As owner and president, Swanberg oversees a business that is divided into four departments: sales, engineering, manufacturing and installation.

“We sell everything and we install it ourselves, so we don’t have any dealers. We have a team of sales guys and a sales manager. The sales guys and their organization do the designing themselves, make the sale and give their drawings to the engineering department, which turns that into a manufacturing order.

“Right now we are running nine installers that work out of their homes. I will not sub out an installation job. I have good guys and they work for me and no one else, and that’s part of our presentation.”

Hayes Cabinets spends a substantial amount of resources on the bidding process. The company focuses on a 50-mile radius — the bedroom communities of Portland, Ore., and Vancouver, Wash. — and it’s a competitive market.

“Some of the builders never check you and others, privates, check you a lot,” says Sawnberg. “We do not go to bid centers and just bid any job on the board. But we do spend a lot of time and money on the front end of our bidding.”

Product development
The majority of the work handled by Hayes Cabinets originates from building contractors, designers and architects. There are also a small percentage of walk-in sales from homeowners.

“Most of it is contractor work,” says Swanberg. “We’ve developed relationships over the years so we do all their work, and designers are a big key to us. And we have a showroom where we deal as well. If somebody comes in and wants a kitchen, we’ll help design, build and install it. If it is more of a stock thing, then we do quite a bit of that on a speculative basis where we just figure out what we’re doing between us and the builder and we build it. There’s a lot of repetitive business.”

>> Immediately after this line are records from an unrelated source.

Calculated properties

Crystal	Space group	System	Functional	Remark	Result
ordered Ba1.5Sr1.5Mg	Immm, orthorhombic	-	DFT (r2SCAN)	-	formation energy from the elements -0.02 eV per atom
Rb2ReBr6	Fm-3m, cubic	-	hybrid DFT (HSE06)	not the ground state	formation energy from the elements -1.24 eV per atom
ZrPd2O6	P-31m, trigonal	-	DFT (r2SCAN)	-	formation energy from the elements -1.50 eV per atom
AuCuIn4	P4/mmm, tetragonal	-	MACE-MPA-0 (machine-learned potential)	-	bulk modulus B_0 55 GPa
GdOs2Si2	I4/mmm	(100) surface, 6.2 Å film	hybrid DFT (HSE06)	-	E_vac − E_F 4.44 eV
Pd13Cu3	Amm2, orthorhombic	Pt dopant on a Pd site (site 3 of 7), substitution level 1/26	DFT (r2SCAN)	-	lattice constant a 7.699 angstrom; unit-cell parameter b 7.721 angstrom; unit cell dimension c 7.731 angstrom; average of the 12 shortest interatomic distances from the doping site 2.723 angstrom; ΔV_atom/V_atom 0.072 %
NaCa3Ta4N8	R-3m, rhombohedral	-	PET-MAD-S 1.6 (machine-learned potential)	-	volume per atom 12.0 Å^3/atom
PdNiGe	P4/nmm	Bi substituting for Pd, 1 in 8	DFT (PBEsol)	-	energy of substitution 3.58 eV
CoPd4Ni3	P3m1, trigonal	(11-20) facet, 6.6-Å-thick slab	HISS	-	E_vac − E_F 4.41 eV
CaIr4Zn8	I4/mmm, tetragonal	neutral Ca-on-Ir antisite, 26-atom host supercell	hybrid DFT (HSE06)	-	electronic DOS in a window of about ±0.4 eV centered on the Fermi energy 0.303 states/eV per atom
IrNi3	P4/mmm, tetragonal	-	DFT (PBEsol)	-	total magnetic moment per atom 0.28 Bohr magnetons per atom
DyCd2	P6/mmm	-	BEEF-vdW	-	calculated energy gap 0.00 eV
MgGaAlSe2S2	C2	-	hybrid DFT (HSE06)	-	bulk modulus B_0 41 GPa
Sc3GaAl2N6	Pm, monoclinic	neutral N vacancy defect (site 6 of 6), vs. pure elements, 24 atoms/cell	OFR2	-	formation energy E_f 3.80 eV
CaBi2O6	P4_2/mnm, tetragonal	Ti dopant on a Bi site, substitution level 1/8	optB88-vdW	-	calculated gap between the highest occupied and lowest unoccupied levels 0.000 eV
ordered GaP0.125As0.875	Pmm2, orthorhombic	neutral Ga vacancy defect (site 5 of 5), vs. pure elements, 32 atoms/cell	DFT (PBEsol)	-	formation energy E_f 3.47 eV
Mo12RhPb3	Fm-3	-	DFT (r2SCAN)	-	formation energy from the elements 0.32 eV per atom
BaMnPF	P4/nmm, tetragonal	neutral interstitial H atom, 32-atom host supercell	SOGGA11	-	electronic DOS in a window of about ±0.4 eV centered on the Fermi energy 0.600 states/eV per atom; near-E_F spin polarization -46.29 %; net μ_spin per cell 8.766 μB; highest spin magnetic moment among all atomic sites 1.412 μB
LaRu2SiAs	I4mm, tetragonal	-	DFT (PBEsol)	-	electronic DOS in a window of about ±0.2 eV centered on the Fermi energy 0.449 states/eV per atom; Hill shear modulus 84.88 GPa; Hill-averaged Young's modulus 211.9 GPa; stiffness matrix element C11 269.1 GPa; stiffness matrix element C12 118.2 GPa; stiffness matrix element C13 84.07 GPa
ordered GaTe0.375Se0.625	Cm, monoclinic	two-dimensional structure, 2-layer slab	HISS	-	calculated smallest direct gap 2.293 eV
LaAg4Sn	F-43m	-	hybrid DFT (HSE06)	doubtful: it includes the strain energy of another functional's geometry	formation energy from the elements -0.25 eV per atom
Ag6Cu	R-3, rhombohedral	(11-20) facet, 11.2-Å-thick slab	vdW-DF2	-	electronic DOS in a window of about ±0.2 eV centered on the Fermi energy 0.292 states/eV per atom
americium phosphide (AmP)	Fm-3m, cubic	(001) facet, 14.0-Å-thick slab	MS-B86bl	-	calculated energy gap 0.00 eV
AlTiSiN	P63mc	(11-20) surface, 7.1 Å film	DFT (LDA)	doubtful: it includes the strain energy of another functional's geometry	surface energy per unit area 1.16 J m-2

The showroom area consists of several full-size kitchens and rooms exhibiting various styles, finishes and other completed projects.

Hayes has used Pattern Systems software for years, but recently switched to Planit Solid Design. Swanberg says it’s too early to form an opinion on how the new software is working out.

“I have people in engineering who process the order, [outsource] the doors and enter the batch downloads to the different machines. We’re so custom that at least one-third of our sales volume are items other than cabinet boxes — turned posts, moldings, hoods, etc. I’ve basically built a shop to build boxes and the industry has turned almost into a millwork [operation].”

Good lookin’
Swanberg can’t stress enough the importance of product quality.

“I’ve always tried to position myself to be in the upper level of quality,” he says, “and I think that has always contributed some stability to me. We have always had a stabilized sales force as well as an installation group so we can process it all the way through. That’s always been a good deal, and the builders have appreciated that as well.”